A central feature of Cervantes' story Rinconete y Cortadillo, set in 16th Century Seville, is the city's strong and well-organized thieves' guild built to the model of the medieval guild. As in any other profession, a young thief must start as an apprentice and slowly work his way to become a master craftsman—in this case, a master thief. No one could come into a city and start on a career as a thief without belonging to the local guild (as Cervantes' protagonists soon find out), which would have been in many cases true also for a medieval tailor or carpenter wandering into a strange city. And the thieves have their own church where they go to pray (shared with prostitutes)—which indeed was often the case with respectable professions in a medieval city.

Using this novel to claim that such Thieves' Guilds are historically based faces difficulties. Rinconete y Cortadillo is a picaresque novel — a work of satire. The 'Thieves' Guild' being the analog of the ruling class - all the outer show of piety, respectability, even charity and ideals of justice, but robbing and killing all the same. Given this context any attempt to link this novel with a historical social reality is problematic.

The Medieval Underworld by Andrew McCall gives historical accounts of various historical criminal organizations. The closest to fictional Thieves' guild tropes arose in France - the Cours des Miracles. From this group the concept of the "King of Thieves" or "King of Beggars", who supposedly held power over all criminals in a given city, may have its origin.

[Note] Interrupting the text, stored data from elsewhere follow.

First-principles data

When the Zr4CuSe4S4(001) surface (space group F-43m, #216) (5.2 Å film) is calculated with LDA, the electron work function is 4.44 eV. When the Ti2TaGe2(100) surface (space group P4/mbm, #127) (10.2 Å film) is calculated with HSE06, the electron work function is 4.18 eV. We ran LDA on the Fe4Ni(10-11) surface (space group R-3m, #166) (8.4 Å film) and found that its electron work function is 4.34 eV. We ran PBEsol on the TiPd2(001) surface (space group I4/mmm, #139) (4.3 Å film) and found that its electron work function is 4.95 eV. We ran r2SCAN+SOC on the Mg6AuBi2(10-10) surface (space group P-62m, #189) (13.2 Å film) and found that its electron work function is 3.67 eV. When the CoPt2Ni(11-20) surface (space group R-3m, #166) (8.0 Å film) is calculated with HSE06, the electron work function is 4.60 eV. We ran HSE06 on the La2Cu2Ga(101) surface (space group P4/mbm, #127) (7.0 Å film) and found that its electron work function is 2.82 eV. We ran r2SCAN on the Ge2SbTe4(110) surface (space group C2/m, #12) (11.6 Å film) and found that its electron work function is 4.62 eV. We ran PBEsol on the Fe3GaAl2(101) surface (space group P4/mmm, #123) (10.8 Å film) and found that its electron work function is 4.16 eV. We ran MS-B86bl on the TaNb2Si6(001) surface (space group C222, #21) (6.6 Å film) and found that its electron work function is 3.95 eV. When the (10-10) surface of Ca2Cu3Ga (space group P63/mmc) (4.6 Å film) is calculated with HISS, the electron work function is 2.67 eV. When the MnAl2(010) surface (space group Fddd, #70) (7.9 Å film) is calculated with LDA, the electron work function is 4.71 eV. When the Ti2GaGe3(110) surface (space group Amm2, #38) (7.7 Å film) is calculated with r2SCAN+SOC, the electron work function is 4.34 eV. When the SrLaCo(100) surface (space group Cmcm, #63) (3.9 Å film) is calculated with PBEsol (remark: doubtful: a label or description may not fit the structure that was computed), the electron work function is 2.71 eV. When the (110) surface of HfZr2Cu (space group P4/mmm) (6.7 Å film) is calculated with HSE06, the electron work function is 3.80 eV. We ran r2SCAN+SOC on the HgTl(110) surface (space group Pm-3m, #221) (10.6 Å film) and found that its electron work function is 3.88 eV. When the (10-10) surface of Sc3Ga4Ge2 (space group P-62m) (17.8 Å film) is calculated with HSE12, the electron work function is 3.54 eV. When the La2PtPd2(100) surface (space group Immm, #71) (12.4 Å film) is calculated with r2SCAN, the electron work function is 3.14 eV. When a (001) film of SrIr4Ga2Ge4 (about 9 Å thick (on the ordered crystal's own axes)) is calculated with optB88-vdW, the electron work function is 4.99 eV. When Br substituting for Se (3-fold site) in a sheet of As2Se3 (1 in 27) is calculated with PBEsol (remark: doubtful), the electron work function is 4.30 eV. We ran TM on a (100) slab of NbIr2Cu (about 8 Å thick ({110} on the underlying tetragonal axes), with Zn for the outermost Cu) and found that its electron work function is 4.71 eV. When the Y2Nb2C3(110) surface (space group C2/m, #12) (9.7 Å film) is calculated with r2SCAN, the electron work function is 2.38 eV. When the ZrRh5Al4(110) surface (space group P4/mmm, #123) (8.4 Å film) is calculated with PBEsol, the electron work function is 4.55 eV. We ran BLYP on the Mn2PtPd(110) surface (space group Pmmm, #47) (8.9 Å film) (remark: not the ground state) and found that its electron work function is 4.27 eV. When the TiW2Mn(100) surface (space group P4/nmm, #129) (6.5 Å film) is calculated with PBEsol (remark: doubtful), the electron work function is 4.75 eV. When the Zr3MoAl2N2(11-20) surface (space group P3m1, #156) (4.8 Å film) is calculated with HSE06, the electron work function is 3.36 eV. We ran r2SCAN on the Zr4TiIn3(100) surface (space group I4/mmm, #139) (4.3 Å film) and found that its electron work function is 3.79 eV. When the La2RhSe(11-20) surface (space group R-3m, #166) (6.2 Å film) is calculated with AM05, the electron work function is 2.59 eV. We ran r2SCAN+SOC on the Ag2Cu3(101) surface (space group I4/mmm, #139) (8.2 Å film) and found that its electron work function is 4.30 eV. When the ScRuIn(10-10) surface (space group P-62m, #189) (10.9 Å film) is calculated with PBEsol, the electron work function is 4.28 eV. When the (001) surface of Mg2YGa4 (space group C2/c) (11.5 Å film) is calculated with r2SCAN, the electron work function is 3.85 eV. When the UB12(001) surface (space group Fm-3m, #225) (3.7 Å film) is calculated with rVV10, the electron work function is 5.04 eV. In experiments on UB12 (Fm-3m), the work function is 2.89 eV (extrapolated to 0 K from linear high-temperature dependence).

Task: estimate the mBEEF result for CrAg<sub>2</sub>Se<sub>2</sub>F (Pmmn) (spins alternating (010) planes).
Answer: maximum spin magnetic moment on a single atom 3.129 Bohr magnetons

Task: estimate the DFT-r2SCAN result for TaFeNi<sub>2</sub>O<sub>6</sub> (R3).
Answer: maximum spin magnetic moment on a single atom 3.958 Bohr magnetons

Q: What does DFT-HSE06 give for SmSF (P4/nmm) (at 16 GPa)?
A: The maximum spin magnetic moment on a single atom is 4.911 Bohr magnetons.

Q: What does DFT-r2SCAN give for MnHgTe<sub>2</sub> (P3m1) (remark: not the ground state)?
A: The maximum spin magnetic moment on a single atom is 4.434 Bohr magnetons.

Q: What does LDA+SOC give for O (P42/mnm) (at 1.5 GPa)?
A: The maximum spin magnetic moment on a single atom is 0.801 Bohr magnetons and the max. abs. orbital moment on a single atom is 0.001 Bohr magnetons.

Q: What does DFT-PBEsol give for Ga<sub>2</sub>Co<sub>3</sub> (P4/mmm)?
A: The maximum spin magnetic moment on a single atom is 1.774 Bohr magnetons.

Task: estimate the WC result for GaMnCuS<sub>3</sub> (P1) (spins up-up-down-down).
Answer: maximum spin magnetic moment on a single atom 4.273 Bohr magnetons and ΔE vs. the calculation with initially parallel spins -10.75 meV per Mn atom

Q: What does HISS give for SnV<sub>2</sub>HfS<sub>8</sub> (P2/m)?
A: The maximum spin magnetic moment on a single atom is 1.733 Bohr magnetons.

Q: What does DFT-r2SCAN give for MgV5O12 (C2) (+2% uniaxial strain along [100], other dimensions held)?
A: The maximum spin magnetic moment on a single atom is 1.776 Bohr magnetons, the strain energy per atom is 2.001 meV per atom and the uniaxial stress (tension positive) is 2.379 GPa.

Q: What does DFT-HSE06 give for Ti<sub>2</sub>Ca<sub>2</sub>As<sub>2</sub>OCl<sub>2</sub> (I4/mmm) (-1.5% biaxial strain in the (001) plane)?
A: The maximum spin magnetic moment on a single atom is 0.779 Bohr magnetons.

Q: What does DFT-r2SCAN give for BiMnAsO<sub>5</sub> (P-1)?
A: The maximum spin magnetic moment on a single atom is 4.533 Bohr magnetons.

Q: What does B3PW91 give for RuAg<sub>2</sub>Br<sub>6</sub> (R-3)?
A: The maximum spin magnetic moment on a single atom is 1.248 Bohr magnetons.

Task: estimate the HSE12s result for SiMnSe<sub>4</sub> (C2/m) (+1% biaxial strain in the (100) plane).
Answer: maximum spin magnetic moment on a single atom 4.037 Bohr magnetons

Task: estimate the DFT-PBEsol result for sodium ferrite (R-3m) (on the lattice of NaCoO2).
Answer: maximum spin magnetic moment on a single atom 0.942 Bohr magnetons
In the lab, unstrained NaFeO2 (β, Pna21) shows an ordered moment of 4.2 μB (for Fe, 290 K).

Task: estimate the DFT-r2SCAN result for Co2NiMoO6 (R3) (remark: doubtful: the run may have ended in a false, metastable or unconverged electronic or spin state).
Answer: maximum spin magnetic moment on a single atom 2.525 Bohr magnetons

Q: What does AK13 give for C<sub>32</sub>H<sub>22</sub>CuN<sub>8</sub>O<sub>4</sub>S<sub>4</sub> (P1) (at 4 GPa)?
A: The maximum spin magnetic moment on a single atom is 0.358 Bohr magnetons.

Task: estimate the HSEsol result for FeMnS<sub>2</sub> (P-4m2) (-1.5% biaxial strain in the (001) plane, other dimensions held) (remark: not the ground state; doubtful).
Answer: maximum spin magnetic moment on a single atom 3.818 Bohr magnetons

Task: estimate the WC result for CrAl (Fd-3m) (+3% biaxial strain in the (110) plane).
Answer: maximum spin magnetic moment on a single atom 1.444 Bohr magnetons

Task: estimate the DFT-HSE06 result for TbCs<sub>3</sub>F<sub>6</sub> (Fm-3m).
Answer: maximum spin magnetic moment on a single atom 5.875 Bohr magnetons

Q: What does LDA+U give for MnMgRb<sub>2</sub>F<sub>6</sub> (P4/mmm) (+1% biaxial strain in the (001) plane) (remark: not the ground state)?
A: The maximum spin magnetic moment on a single atom is 4.548 Bohr magnetons.

Task: estimate the HSE12s result for gadolinium aluminum garnet (Ia-3d) (on the lattice of Gd3Ga5O12).
Answer: maximum spin magnetic moment on a single atom 6.969 Bohr magnetons

Q: What does PBEsol+SOC give for GdTlS2 (R-3m)?
A: The maximum spin magnetic moment on a single atom is 6.729 Bohr magnetons and the max. abs. orbital moment on a single atom is 0.036 Bohr magnetons.

Q: What does DFT-HSE06 give for CrRbSe<sub>2</sub> (R-3m) (spins up-up-down-down)?
A: The maximum spin magnetic moment on a single atom is 3.102 Bohr magnetons and the energy relative to the ferromagnetically initialized state is 62.13 meV per Cr atom.

Task: estimate the LAK result for AgCrP2S6 (P2/c) (+2.4% uniaxial strain along [001]) (remark: not the ground state).
Answer: maximum spin magnetic moment on a single atom 3.038 Bohr magnetons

Andrew McCall also gives a historical view on the life of a thief in the period. Theft was rarely a career, most often it was opportunistic. Due to brutality of medieval justice, habitual thieves would tend to have short careers. A first offender might be maimed or branded. A second offence (attested by the marks of the first) typically led to execution. A maimed man would often become a beggar and so the association between beggars and thieves existed. However, associations like the Cours des Miracles were exceptional and associations like the one described in Rinconete y Cortadillo are fictional.

Modern fantasy fiction and role-playing games took up the concept extensively, starting with the Fafhrd and the Gray Mouser story "Thieves' House" by Fritz Leiber, in 1943, and further stories set in Lankhmar.